Your first message is the greatest opportunity you have in the online dating world. The majority of men don’t get contacted by women. It is up to us to make the first move which places the ball in our court and that is an advantage for men with anxiety with Social Anxiety.


Here are some Do’s and Don’ts when sending your first message to a potential date:


Do’s
1.Narrow Your Search.

Think about the attributes of the woman you want to get to know. Make a list of everything that you want in that girl. See if you can extract any key words from that list. Things that are likely to be in her profile. For example, if you like woman who are active and outdoorsy, you could use key words such as hiking, cycling and swimming. If you would like to try dating someone who speaks second languages, you could filter for that language.

Put some extra thought into why you want these attributes. What is it that you like about them? In the previous 2 examples, if you like being outdoors and learning languages, what is it about those 2 things that appeal to you?

For the outdoors part, you might like the fact that being outdoors usually comes with a bit of sunshine and exercise which can make you lean, healthy and happy. Or you may like the sense of accomplishment you get from scaling a mountain or running 10 miles and not giving up.

For the language part, it may also be the challenge or it could be that you’re a sucker for academics or even that it’s not the language at all. Instead, it’s the cultural experience you get from being able to speak with locals.

If you have kids, consider searching for women that already have kids as well. This will give you common ground and also increase the chances of flexibility about the decision to have more kids. A women who is approaching or past her 30’s and doesn’t have kids may be thinking about having them soon. Understanding why you are seeking what you are seeking will help you to get a better picture of the person you are looking for.

2. Read Her Profile Very Carefully.

Take mental or written notes about key details. When you write her, your message has to be for her and about her. Your message must make her feel special by letting her know that not only did you take the time to thoroughly read her writing, but that you like what she wrote. The single most powerful thing you can do in your first message is tie a joke together with something in her profile. A good joke, by itself, increases your chances by a factor of a million.

3. Make Her Feel Attractive.

Everyone loves to feel good about themselves but there’s a way to go about it. When your first message to them says how beautiful they are you are telling them that all you care about is looks. That may not make sense to a lot men but remember that an attractive woman is bombarded with a hundred messages a day from guys telling her how beautiful she is. Counter to what our man-brains might be telling us, this doesn’t make them feel good. It makes them feel cheap.

The way to make a women feel beautiful is to get to know her first. Establish rapport and then you can earn the right to tell her that she looks wonderful in that dress/skirt/shirt she’s wearing. Notice her earrings and pay her a compliment.

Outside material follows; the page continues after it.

Calculated properties

| formula | symmetry | functional | shear modulus (Hill average) [GPa] | Young's modulus (Hill average) [GPa] | Poisson's ratio (Hill average) | longitudinal speed of sound in a polycrystal [km/s] | transverse speed of sound in a polycrystal [km/s] | elastic Debye temperature [K] |
|---|---|---|---|---|---|---|---|---|
| Mg2ZrCrN4 | P2/m | PET-OMat-S (machine-learned potential) | 121.2 | 296.0 | 0.221 | 8.288 | 4.960 | 747.6 |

Little things like that don’t typically amount to a hill of beans to us but what has gone on behind the scenes, that we didn’t see, is hours of meticulous shopping. A woman can be elated by finding just the right pair or earrings and when you notice that, you acknowledge all the work she’s done and you make her feel beautiful.

Don’ts
1. Don’t Be Literal.

If you appreciate her profile don’t say “I liked what you wrote in your profile’. If you are a nice and genuine guy who enjoys long walks on the beach, get to know her and let her judge your genuineness for herself. Don’t say “I’m a nice and genuine guy who enjoys long walks on the beach.” That puts you right back into the grey masses with the rest of the guys who are struggling.

2. Don’t Tell Her How Beautiful She Is in the First Message.

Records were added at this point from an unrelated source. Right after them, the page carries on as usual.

Calculated properties

Task: estimate the HISS result for the (110) surface of Ag2CdSiSe2Te2 in Fmm2 (15.1 Å film).
Answer: EA 3.93 eV

Q: What does DFT-HSE06 give for the triclinic AuSc<sub>3</sub>O<sub>6</sub> (100) surface in P-1 (9.6-Å-thick slab)?
A: The EA is 2.89 eV.

Task: estimate the optPBE-vdW result for the (100) surface of AgSbS2 in Pnma (9.3 Å film).
Answer: EA 4.81 eV

Q: What does DFT (LDA) give for the tetragonal Al<sub>3</sub>PAs<sub>2</sub> (100) surface in I-4m2 (6.0-Å-thick slab)?
A: The EA is 5.35 eV.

She may already know it (in which case you might want to move on anyway) or she may believe that she’s not beautiful and therefor think your approach is not genuine. Your first contact with her is not the time or place to find out if either of these things are true.

Instead, compliment her on something in one of her photos. It could be something she’s wearing or anything else in the picture.

3. Don’t Write Too Much About Yourself.

Before anyone gets to know you, they have to have a reason why you’re worth knowing about. When establishing rapport, don’t try to make them like you. Keep the conversation about them or on a topic that’s mutually appealing until they ask about you. It is good to make small comments about yourself, where appropriate but keep it in check and then go back to her.

Remember that even if you don’t get a response, that is not necessarily a rejection in the online dating world. Some women don’t check their messages or haven’t signed on in weeks. Don’t get discouraged and make sure to place more importance on quality over quantity. Do the work in the beginning and your results will improve ten-fold.